Everything looked routine. Broken bats happen all of the time, but this proved to be different.

Crew chief Tim McClelland and the rest of the umpires gathered around to examine the home run hitter's bat and discovered a piece of cork.

''I turned it over and there was a small, probably half-dollar-size piece of cork in the bat right about halfway down the barrelhead, I guess,'' McClelland said, via The New York Times. ''It was notched in there. I felt it and it obviously was cork, so I called the crew together, and it was reminiscent of what happened about 20 years ago with me.''

McClelland, of course, was a rookie umpire behind home plate during the infamous pine tar incident with Kansas City Royals star George Brett in 1983.

Sosa was ejected from the game, and Grudzielanek was ordered back to third base. The 1998 NL MVP and MLB All-Star known for the historic home run chase with Mark McGwire didn't react. He left the game and issued an apology later:

''I just want to say that I first want to apologize to my teammates, the fans, and the commissioner of Major League Baseball. What happened today was something that wasn't meant to have happened. I took the wrong bat and I went up there and it happened. It's a bat I used for batting practice. It's a mistake.

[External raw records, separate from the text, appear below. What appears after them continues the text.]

DFT results

Compound & Symmetry & System & measured & Functional & Result \\
\hline
triclinic Rb$_{4}$H$_{4}$Te$_{2}$O$_{10}$·10H$_{2}$O & No. 2 & - & - & DFT-HSE06 & calculated bandgap energy 5.28 eV \\
tetragonal MnSn & No. 129 & - & - & DFT-r2SCAN & formation enthalpy 0.10 eV per atom \\
B20 RuGe & - & - & - & DFT-r2SCAN & formation enthalpy -0.26 eV per atom \\
B$_6$Mn$_2$Y & Immm & - & - & DFT-r2SCAN & compression modulus 207 GPa \\
hexagonal Ti$_{2}$AlB$_{6}$ & No. 191 & - & - & DFT-r2SCAN & compression modulus 234 GPa \\
cubic Li$_{4}$ScF$_{7}$ & No. 216 & - & - & DFT-r2SCAN & total magnetic moment per atom 0.00 Bohr magnetons per atom \\
monoclinic Sr$_{2}$CrSbO$_{6}$ & No. 12 & (31$\bar{1}$)-oriented surface & - & r2SCAN+U & γ$_{surf}$ 1.49 J/m² \\
cubic MnCr$_{2}$O$_{4}$ & No. 227 & - & saturation moment per atom = 0.171 μB (spinel) & r2SCAN+U & total magnetic moment per atom 0.14 Bohr magnetons per atom \\
orthorhombic RbBaMnO$_{4}$ & No. 62 & - & - & r2SCAN+U & elastic shear modulus 25 GPa; Young's modulus 64 GPa \\
1T-Li$_{2}$NiO$_{2}$ & - & - & - & r2SCAN+DMFT at 600 K, paramagnetic & maximum DMFT instantaneous local moment √⟨m_z²⟩ 1.92 Bohr magnetons; max. long-lived local moment m$_{z}$ (DMFT, PM phase) 1.89 Bohr magnetons; calculated energy gap of the paramagnetic state from dynamical mean-field theory 6.2 eV \\
α-Cu$_{2}$V$_{2}$O$_{7}$ & - & - & - & DFT-r2SCAN & elastic shear modulus 30 GPa; Young's modulus 81 GPa \\
monoclinic CuO & C2/c & - & volume = 10.13 Å³/atom (diffraction) & r2SCAN+U & mean atomic volume 10.6 Å³ per atom \\
hexagonal Lu$_{2}$Fe$_{3}$O$_{7}$ & No. 194 & - & - & DFT-HSE06 & calculated bandgap energy 0.54 eV \\
monoclinic KSbO$_{2}$ & No. 15 & - & - & AFQMC on cohesion (with the RPA's size correction) & AFQMC cohesive energy 3.939 eV per atom; proportion of the cohesion energy arising from correlation effects 52 % \\
hexagonal VGe$_{2}$ & No. 180 & - & - & DFT-r2SCAN & maximum local magnetic moment 0.43 Bohr magnetons; magnetization 0.11 T; absolute value of the spin polarization at E$_{F}$ 34 %; lowest energy among non-FM spin configurations, referenced to FM 7 meV per magnetic atom \\
monoclinic In$_{2}$AlAsS$_{3}$ & No. 8 & - & - & r2SCAN+rVV10 & total magnetic moment per atom 0.00 Bohr magnetons per atom \\
Cd3ZnTe4 & I-42m & - & - & r2SCAN+rVV10 & compression modulus 45 GPa \\
B$_4$TiY & P6/mmm & - & - & DFT-r2SCAN & compression modulus 206 GPa \\
monoclinic BiTeSe$_{4}$ & No. 10 & (100)-oriented surface & - & r2SCAN+rVV10 & work function Φ 5.83 eV \\
monoclinic NiVO$_{4}$ & No. 12 & - & - & DFT-r2SCAN & mean atomic volume 10.9 Å³ per atom \\
trigonal SrMg$_{2}$Sb$_{2}$ & No. 164 & - & - & DFT-HSE06 & calculated bandgap energy 1.50 eV \\
chalcopyrite CuGaS$_{2}$ & - & - & - & derived from ABINIT (r2SCAN) and from the RPA on formation and cohesion (on r2SCAN's orbitals) & ΔE$_{f}$(RPA) − ΔE$_{f}$(DFT) -0.03 eV per atom \\
NaZnAs & P4/nmm & - & - & r2SCAN+rVV10 & compression modulus 46 GPa \\
ThMo2Si2C & P4/mmm & (103) surface & - & DFT-r2SCAN & work function Φ 3.62 eV \\
triclinic Cu$_{11}$O$_{2}$(AsO$_{4}$)$_{6}$ & No. 2 & - & - & r2SCAN+U & compression modulus 87 GPa \\
YRhGa & Pnma & - & - & DFT-r2SCAN & compression modulus 118 GPa \\
Al5Sb3Te3 & Pmm2 & - & - & DFT-HSE06 & calculated direct gap E$_{g}$^dir 1.57 eV; calculated fundamental gap including spin–orbit effects 1.43 eV \\
cubic Zr$_{4}$BN$_{3}$ & No. 221 & - & - & DFT-r2SCAN & total magnetic moment per atom 0.00 Bohr magnetons per atom \\
Ca3V2O8 & C2/m & - & Ca3V2O8 (R3c): formation enthalpy = -3782.5 kJ/mol, or -3.0156 eV/atom (298 K) & DFT-r2SCAN & formation enthalpy -3.08 eV per atom \\
tetragonal VFeCo$_{4}$Ga$_{2}$ & No. 123 & double counting: fixed, bands: r2scan, kelvin: 600 & - & r2SCAN+DMFT at 600 K with a fixed double counting & spectral weight on magnetic ions normalised to the total at the poorer edge of the DMFT energy gap, assigned 0 if there is no gap or a broad band sets it 0.00 % \\
Nb2Cr2C3 & P4/mmm & - & - & DFT-PBEsol & maximum local magnetic moment 1.12 Bohr magnetons; magnetization 0.00 T; absolute value of the spin polarization at E$_{F}$ 0.00 %; lowest energy among non-FM spin configurations, referenced to FM -11 meV per magnetic atom \\
triclinic La$_{3}$PN$_{5}$ & No. 2 & - & - & r2SCAN+rVV10 & elastic shear modulus 38 GPa; Young's modulus 103 GPa \\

''I apologize from the bottom of my heart. I guarantee to you, I never used anything illegal. I feel bad and I take the blame for it, and I have to move on.''

Sosa loved to put on a show for his fans, especially during batting practice before games. He used the corked bat to blast home runs during warmups, and he grabbed the wrong bat. That was his reasoning and Cubs fans were willing to forgive him.

Unfortunately, the damage was done. Sosa was busted. The slugger was suspended eight games for the incident. The suspension was reduced to seven games after the appeal.

MLB tested 76 of Sosa's bats after the incident, including five on display at the National Baseball Hall of Fame in Cooperstown. Not a single one of them had a piece of cork in it.

"The way the umpires kept coming in and the way I heard the clubhouse was possibly surrounded, you'd have thought they were looking for the FBI's 'Ten Most Wanted' list," Cubs manager Dusty Baker said that night, via the Chicago Tribune.

Corking a bat isn't a common thing, but it has happened in the past. Billy Hatcher (Houston Astros), Albert Belle (Cleveland Indians), Chris Sabo (Cincinnati Reds), and Wilton Guerrero (Los Angeles Dodgers) had all been busted before. None of them were as polarizing as Sosa.

No one has been caught since, either.

Although links to PED usage is the likely factor that kept Sosa out of Cooperstown, the unfortunate corked bat incident stained Sosa's image forever and, accident or not, it's a lowlight he was never able to fully escape from.